Photo Courtesy of Sarah Bauer
  • The dance floor being nearly full all night long. Not dying when I was lifted in a chair during a very bizarre techno rendering of Hava Nagilah. My French guests taking the microphone to tell people that what their countrymen think of us is wrong-- Americans are quite welcoming and sending everyone 'ugs from Frahnce.
Photo Courtesy of Missy Rococo Guillermo
  • My sissy-poo catching the bouquet.
  • A cousin telling me he liked the drawing I made on the "kebaba" (he meant my ketubah, which I def. did not draw). Another cousin pawing through my Macy's box full of wedding night lingerie at the hotel because he thought the box said, "Muffins".
  • Recapping the night with the Dude in our bridal suite and being so, so, so, so SO happy.
I know I've been telling everyone to elope for the past few months, but I take that back now. 

July 22, 2011

It's go time

The rules of engagement were DKM (Don't Kill Matt) and DDB (Don't Disfigure the Bride).

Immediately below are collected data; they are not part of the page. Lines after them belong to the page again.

Relaxed structures from a DFT study of interstitial O at the 90° Shockley partial in Si (Fd-3m)

They can include metastable forms and reference structures, such as a clean host or a free molecule. Learned potentials proposed many of the starting structures, and made any amorphous part.

The defect in the dipole's cell (OSi576), relaxed in r2SCAN:
577
Lattice="18.8602 -18.9094 0.0129 21.0645 18.9094 -0.0214 0 0 15.3992" pbc="T T T"
Si 19.653 -16.151 0.021
Si 21.839 -15.349 0.02
Si 15.092 -12.991 0.02
Si 21.746 -12.991 0.015
Si 17.309 -12.197 0.02
Si 23.929 -12.161 0.013
Si 10.554 -9.865 0.016
Si 17.271 -9.833 0.014
Si 23.903 -9.82 0.009
Si 19.495 -9.05 0.013
Si 19.52 -6.691 0.012
Si 26.128 -6.699 0.001
Si 8.259 -5.887 0.009
Si 15.068 -5.896 0.006
Si 21.747 -5.903 0.009
Si 28.34 -5.927 0.022
Si 28.381 -3.582 0.028
Si 15.16 -3.531 0.006
Si 21.846 -3.545 0.009
Si 3.681 -2.761 0.02
Si 17.432 -2.758 0.007
Si 24.08 -2.756 0.001
Si 17.721 -0.409 0.017
Si 1.088 0.395 0.031
Si 19.955 0.394 0.001
Si 20.219 2.745 0.02
Si 34.084 2.711 0.046
Si 7.342 2.79 0.001
Si 13.737 2.896 0.018
Si 29.347 3.432 0.02
Si 22.456 3.541 0.032
Si 15.944 3.608 0.009
Si 36.276 3.555 0.023
Si 29.373 5.826 0.017
Si 16.011 5.944 0.01
Si 22.611 5.899 0.005
Si 31.621 6.645 -0.002
Si 18.222 6.712 0.004
Si 24.861 6.676 0.005
Si 24.891 9.042 0.004
Si 11.643 9.066 -0.009
Si 18.246 9.059 0.006
Si 13.848 9.832 0.025
Si 20.455 9.848 -0.001
Si 27.129 9.821 0.012
Si 20.421 12.204 -0.003
Si 27.103 12.198 0
Si 16.021 12.943 -0.01
Si 22.631 12.992 -0.005
Si 22.538 15.351 -0.007
Si 18.108 16.132 -0.009
Si 3.352 -0.401 0.081
Si 7.63 0.426 0.071
Si 13.825 12.165 0.057
Si 30.596 -2.848 0.156
Si 13.342 0.614 0.264
Si 31.142 -0.604 0.659
Si 11.13 0.617 1.255
Si 33.345 -0.602 1.663
Si 11.715 -3.426 1.806
Si 10.574 2.869 1.759
Si 18.437 -12.987 1.941
Si 25.029 -12.959 1.923
Si 13.907 -12.254 1.938
Si 20.641 -12.196 1.938
Si 13.898 -9.862 1.93
Si 20.604 -9.84 1.934
Si 27.19 -9.818 1.907
Si 16.137 -9.062 1.94
Si 29.406 -9.091 1.926
Si 9.433 -9.044 1.942
Si 22.811 -9.041 1.935
Si 29.4 -6.771 1.933
Si 16.167 -6.686 1.941
Si 22.836 -6.691 1.933
Si 9.435 -6.64 1.93
Si 18.413 -5.907 1.938
Si 25.051 -5.908 1.926
Si 11.685 -5.825 1.869
Si 25.138 -3.556 1.927
Si 4.834 -3.539 1.948
Si 18.513 -3.544 1.941
Si 33.748 -2.893 1.929
Si 20.764 -2.753 1.931
Si 14.05 -2.702 1.91
Si 21.035 -0.401 1.914
Si 27.607 -0.425 1.875
Si 23.307 0.388 1.862
Si 37.718 0.401 1.917
Si 23.616 2.737 1.916
Si 4.085 2.759 1.934
Si 16.947 2.757 1.944
Si 32.744 3.385 1.928
Si 19.169 3.548 1.946
Si 25.919 3.485 1.902
Si 6.233 3.608 1.905
Si 12.705 3.733 1.921
Si 32.73 5.8 1.92
Si 19.292 5.903 1.931
Si 25.991 5.862 1.917
Si 12.733 6.041 1.931
Si 14.947 6.744 1.935
Si 21.519 6.697 1.93
Si 8.345 6.769 1.862
Si 28.269 9.024 1.936
Si 14.951 9.072 1.946
Si 21.553 9.056 1.928
Si 23.78 9.843 1.927
Si 17.151 9.85 1.93
Si 17.116 12.193 1.929
Si 23.755 12.208 1.924
Si 19.309 12.988 1.924
Si 25.979 13.003 1.925
Si 19.213 15.338 1.917
Si 21.399 16.14 1.917
Si 21.088 18.499 1.928
Si 16.357 -16.145 1.956
Si 18.55 -15.343 1.952
Si 31.592 -6.005 2.021
Si 27.355 -2.783 1.956
Si 7.057 -2.709 1.956
Si 14.519 -0.373 2.011
Si 4.483 0.411 2.001
Si 16.734 0.402 1.964
Si 30.383 2.647 2.019
Si 28.255 6.624 1.955
Si 31.573 -3.68 2.09
Si 6.795 -0.342 2.107
Si 29.806 0.341 2.317
Si 11.226 -0.343 3.461
Si 34.256 0.338 3.68
Si 9.468 3.685 3.695
Si 26.093 -9.067 3.839
Si 12.779 -9.033 3.846
Si 12.792 -6.633 3.824
Si 24.072 -2.759 3.847
Si 10.654 -2.65 3.753
Si 24.289 -0.405 3.821
Si 36.57 -0.416 3.786
Si 1.11 0.402 3.847
Si 26.509 0.37 3.771
Si 33.994 2.705 3.828
Si 13.672 2.784 3.829
Si 22.523 3.537 3.845
Si 36.222 3.532 3.836
Si 22.629 5.901 3.847
Si 9.452 6.009 3.764
Si 24.878 6.677 3.842
Si 24.911 9.054 3.845
Si 20.413 12.194 3.849
Si 27.146 12.247 3.846
Si 22.621 12.983 3.847
Si 22.521 15.339 3.842
Si 18.108 16.146 3.839
Si 19.67 -16.147 3.872
Si 21.85 -15.341 3.872
Si 15.074 -13.011 3.858
Si 21.744 -12.991 3.863
Si 17.297 -12.213 3.861
Si 23.934 -12.192 3.858
Si 10.551 -9.873 3.862
Si 17.268 -9.848 3.859
Si 23.895 -9.85 3.856
Si 19.492 -9.06 3.858
Si 19.522 -6.7 3.857
Si 26.094 -6.74 3.85
Si 28.308 -6.035 3.854
Si 15.053 -5.87 3.864
Si 21.746 -5.905 3.856
Si 8.321 -5.807 3.864
Si 28.329 -3.728 3.863
Si 34.816 -3.608 3.881
Si 15.123 -3.493 3.87
Si 21.846 -3.55 3.851
Si 8.308 -3.392 3.854
Si 3.657 -2.771 3.865
Si 17.416 -2.743 3.866
Si 3.34 -0.41 3.871
Si 17.714 -0.393 3.922
Si 13.42 0.426 3.901
Si 19.985 0.396 3.872
Si 20.266 2.747 3.855
Si 26.984 2.698 3.872
Si 7.297 2.892 3.857
Si 15.884 3.558 3.859
Si 29.36 5.818 3.912
Si 15.988 5.91 3.86
Si 31.614 6.631 3.853
Si 18.204 6.692 3.854
Si 11.642 6.778 3.852
Si 18.234 9.042 3.852
Si 11.638 9.098 3.859
Si 13.855 9.823 3.879
Si 20.444 9.838 3.853
Si 27.151 9.854 3.853
Si 13.839 12.146 3.911
Si 16.018 12.96 3.863
Si 30.462 -2.864 4.027
Si 29.327 3.42 3.973
Si 7.703 0.601 4.124
Si 29.904 -0.612 4.53
Si 9.905 0.608 5.125
Si 27.688 -0.613 5.521
Si 10.441 2.852 5.629
Si 11.705 -3.436 5.738
Si 33.414 -0.428 5.715
Si 37.703 0.394 5.705
Si 8.36 6.75 5.714
Si 21.108 18.508 5.743
Si 16.324 -16.154 5.779
Si 18.527 -15.356 5.788
Si 18.425 -12.997 5.788
Si 25.028 -12.944 5.796
Si 13.95 -12.206 5.782
Si 20.631 -12.207 5.788
Si 20.593 -9.851 5.785
Si 13.92 -9.831 5.769
Si 27.197 -9.826 5.76
Si 9.432 -9.051 5.788
Si 22.8 -9.059 5.779
Si 29.4 -9.059 5.795
Si 16.155 -9.047 5.781
Si 16.181 -6.681 5.777
Si 22.818 -6.713 5.781
Si 29.396 -6.737 5.803
Si 9.433 -6.649 5.785
Si 31.6 -5.993 5.846
Si 18.425 -5.906 5.78
Si 25.028 -5.942 5.775
Si 11.679 -5.833 5.762
Si 4.819 -3.556 5.78
Si 25.086 -3.607 5.778
Si 18.527 -3.547 5.778
Si 27.295 -2.895 5.769
Si 20.777 -2.752 5.778
Si 33.702 -2.79 5.785
Si 7.027 -2.712 5.771
Si 14.011 -2.696 5.817
Si 21.055 -0.402 5.788
Si 4.321 0.405 5.822
Si 16.574 0.408 5.842
Si 23.295 0.401 5.769
Si 4.09 2.77 5.784
Si 16.939 2.751 5.78
Si 23.597 2.75 5.783
Si 19.172 3.54 5.769
Si 25.879 3.523 5.784
Si 32.868 3.508 5.786
Si 6.243 3.63 5.802
Si 12.651 3.588 5.756
Si 12.701 5.933 5.763
Si 19.292 5.899 5.776
Si 25.975 5.889 5.78
Si 32.793 5.881 5.773
Si 14.912 6.701 5.785
Si 21.522 6.686 5.773
Si 28.232 6.661 5.807
Si 14.934 9.041 5.801
Si 21.555 9.047 5.773
Si 28.26 9.046 5.786
Si 17.142 9.821 5.778
Si 23.781 9.83 5.771
Si 17.119 12.162 5.774
Si 23.751 12.195 5.768
Si 19.305 12.988 5.772
Si 25.972 12.988 5.77
Si 19.216 15.344 5.766
Si 21.405 16.144 5.767
Si 31.574 -3.67 5.902
Si 6.528 -0.377 5.883
Si 14.254 -0.334 5.945
Si 30.639 2.681 5.887
Si 31.228 0.373 6.178
Si 9.813 -0.374 7.309
Si 26.764 0.328 7.538
Si 10.406 -2.683 7.596
Si 24.439 -0.414 7.638
Si 34.523 0.369 7.602
Si 9.464 3.678 7.588
Si 9.443 6.001 7.642
Si 19.653 -16.151 7.716
Si 21.839 -15.348 7.718
Si 15.089 -12.992 7.71
Si 21.746 -12.991 7.713
Si 17.307 -12.198 7.714
Si 23.929 -12.161 7.712
Si 10.554 -9.865 7.715
Si 17.27 -9.834 7.711
Si 23.902 -9.82 7.707
Si 12.79 -9.052 7.696
Si 19.494 -9.051 7.71
Si 26.109 -9.037 7.685
Si 12.814 -6.667 7.673
Si 19.52 -6.691 7.71
Si 26.128 -6.699 7.699
Si 8.259 -5.887 7.709
Si 15.068 -5.897 7.704
Si 21.747 -5.903 7.707
Si 28.338 -5.927 7.724
Si 28.379 -3.581 7.734
Si 34.806 -3.627 7.687
Si 8.184 -3.513 7.698
Si 15.161 -3.531 7.702
Si 21.847 -3.544 7.708
Si 3.681 -2.761 7.72
Si 17.432 -2.758 7.701
Si 24.082 -2.756 7.7
Si 17.721 -0.408 7.708
Si 36.731 -0.413 7.663
Si 1.088 0.395 7.729
Si 19.955 0.395 7.686
Si 20.231 2.746 7.697
Si 27.026 2.686 7.677
Si 34.068 2.71 7.691
Si 7.343 2.79 7.703
Si 13.737 2.896 7.715
Si 22.474 3.54 7.691
Si 15.944 3.608 7.705
Si 36.263 3.555 7.693
Si 29.372 5.83 7.718
Si 16.012 5.943 7.709
Si 22.615 5.899 7.704
Si 31.621 6.644 7.697
Si 11.646 6.745 7.683
Si 18.222 6.712 7.702
Si 24.865 6.674 7.708
Si 24.893 9.041 7.702
Si 11.643 9.067 7.691
Si 18.246 9.058 7.704
Si 13.847 9.833 7.726
Si 20.455 9.848 7.698
Si 27.13 9.822 7.714
Si 20.422 12.204 7.696
Si 27.104 12.199 7.701
Si 16.019 12.947 7.69
Si 22.631 12.992 7.694
Si 22.538 15.351 7.692
Si 18.106 16.133 7.69
Si 3.352 -0.401 7.781
Si 7.63 0.426 7.771
Si 29.35 3.437 7.755
Si 13.824 12.166 7.76
Si 30.591 -2.843 7.861
Si 13.342 0.614 7.962
Si 31.12 -0.595 8.371
Si 11.13 0.617 8.955
Si 33.334 -0.593 9.364
Si 11.716 -3.425 9.505
Si 10.576 2.869 9.46
Si 16.346 -16.145 9.638
Si 18.543 -15.344 9.642
Si 18.434 -12.988 9.637
Si 25.028 -12.959 9.623
Si 13.92 -12.247 9.635
Si 20.639 -12.197 9.636
Si 13.904 -9.856 9.628
Si 20.603 -9.841 9.632
Si 27.189 -9.817 9.607
Si 16.141 -9.06 9.638
Si 29.406 -9.09 9.627
Si 9.435 -9.045 9.642
Si 22.81 -9.042 9.633
Si 29.4 -6.77 9.634
Si 16.166 -6.685 9.639
Si 22.834 -6.692 9.631
Si 9.435 -6.64 9.629
Si 18.411 -5.909 9.636
Si 25.051 -5.91 9.624
Si 11.687 -5.824 9.568
Si 25.137 -3.558 9.627
Si 4.834 -3.539 9.648
Si 18.506 -3.546 9.637
Si 33.744 -2.885 9.629
Si 20.754 -2.759 9.626
Si 14.052 -2.701 9.607
Si 21.014 -0.406 9.605
Si 27.595 -0.41 9.592
Si 23.278 0.375 9.552
Si 37.717 0.402 9.613
Si 23.557 2.728 9.604
Si 4.082 2.759 9.634
Si 16.953 2.756 9.635
Si 32.821 3.395 9.604
Si 19.176 3.547 9.629
Si 25.833 3.484 9.58
Si 6.231 3.608 9.605
Si 12.708 3.732 9.621
Si 32.75 5.81 9.613
Si 19.291 5.902 9.628
Si 25.987 5.859 9.625
Si 12.734 6.04 9.631
Si 14.948 6.743 9.634
Si 21.516 6.696 9.626
Si 8.345 6.77 9.562
Si 28.269 9.019 9.638
Si 14.952 9.071 9.646
Si 21.553 9.056 9.626
Si 23.779 9.843 9.624
Si 17.152 9.85 9.629
Si 17.116 12.193 9.627
Si 23.755 12.208 9.623
Si 19.31 12.988 9.622
Si 25.979 13.004 9.626
Si 19.213 15.338 9.615
Si 21.399 16.141 9.615
Si 21.087 18.5 9.625
Si 31.591 -5.999 9.723
Si 27.356 -2.774 9.661
Si 7.057 -2.709 9.656
Si 14.521 -0.373 9.708
Si 4.482 0.412 9.7
Si 16.737 0.401 9.659
Si 30.514 2.66 9.688
Si 28.262 6.617 9.661
Si 31.569 -3.673 9.795
Si 6.794 -0.342 9.807
Si 29.799 0.376 10.034
Si 11.229 -0.343 11.161
Si 34.263 0.337 11.38
Si 9.468 3.685 11.395
Si 26.092 -9.066 11.539
Si 12.795 -9.017 11.546
Si 12.798 -6.623 11.524
Si 24.026 -2.82 11.547
Si 10.656 -2.65 11.453
Si 24.183 -0.487 11.517
Si 36.574 -0.417 11.484
Si 26.365 0.255 11.465
Si 1.108 0.403 11.546
Si 34.028 2.706 11.532
Si 13.679 2.784 11.527
Si 22.49 3.538 11.544
Si 36.242 3.534 11.536
Si 22.62 5.902 11.546
Si 9.452 6.01 11.464
Si 24.868 6.68 11.541
Si 24.908 9.056 11.544
Si 20.413 12.193 11.548
Si 27.146 12.246 11.546
Si 22.62 12.982 11.546
Si 22.52 15.339 11.54
Si 18.111 16.146 11.538
Si 19.66 -16.147 11.569
Si 21.842 -15.342 11.57
Si 15.08 -13.009 11.558
Si 21.741 -12.991 11.562
Si 17.3 -12.214 11.561
Si 23.932 -12.193 11.557
Si 10.572 -9.851 11.562
Si 17.266 -9.851 11.558
Si 23.894 -9.85 11.555
Si 19.488 -9.068 11.558
Si 19.51 -6.713 11.556
Si 26.094 -6.738 11.55
Si 28.308 -6.032 11.554
Si 15.058 -5.865 11.563
Si 21.73 -5.928 11.555
Si 8.322 -5.808 11.563
Si 28.331 -3.724 11.565
Si 21.809 -3.583 11.55
Si 34.818 -3.607 11.577
Si 15.123 -3.49 11.569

Dude rolled in at 4:30 a.m. this morning after a night of tomfoolery with his buddies, and for awhile I was worried because he wasn't making a peep. But now he's sawing logs like you wouldn't believe. Rule #1=success. I have evaded weird tan lines and breakouts, and despite burning the top of my foot with a runaway crouton I was toasting, I remain whole, with all my limbs and facial features accounted for. So long as I manage not to walk into anything tonight, I'd say Rule #2=success.

My guests have been slowly trickling in from such exotic locales as Digoin, Tucson and Seattle, and today marks the arrival of folks from Cincinnati, Louisville, DC, Rochester, NYC, Portland and several cities of our neighbor to the south (Iowa). It's going to be like my bat mitzvah on steroids.

Packin' up...

After our last marathon Git 'Er Done sesh yesterday, all I have left to do is revise my vows and... show up. My feet are quite warm at the moment so I'd say this is doable.

I'll have a few more nuppy posts after The Big Day: a recap; a rundown of everything we did so you can steal/borrow ideas; and some advice to future brides, and then we can move on to bigger and better things. Like all the fun things I'm going to do with my new sewing machine and standing mixer.


Merci, Francey Pantsers, for nupping with me. It's been an honor and a privilege.




July 19, 2011

Bridal Apathy Has Struck

Yesterday my brother told me he planned to bring five random friends from Corvallis, OR to the wedding.

"As long as they don't eat any food," I replied.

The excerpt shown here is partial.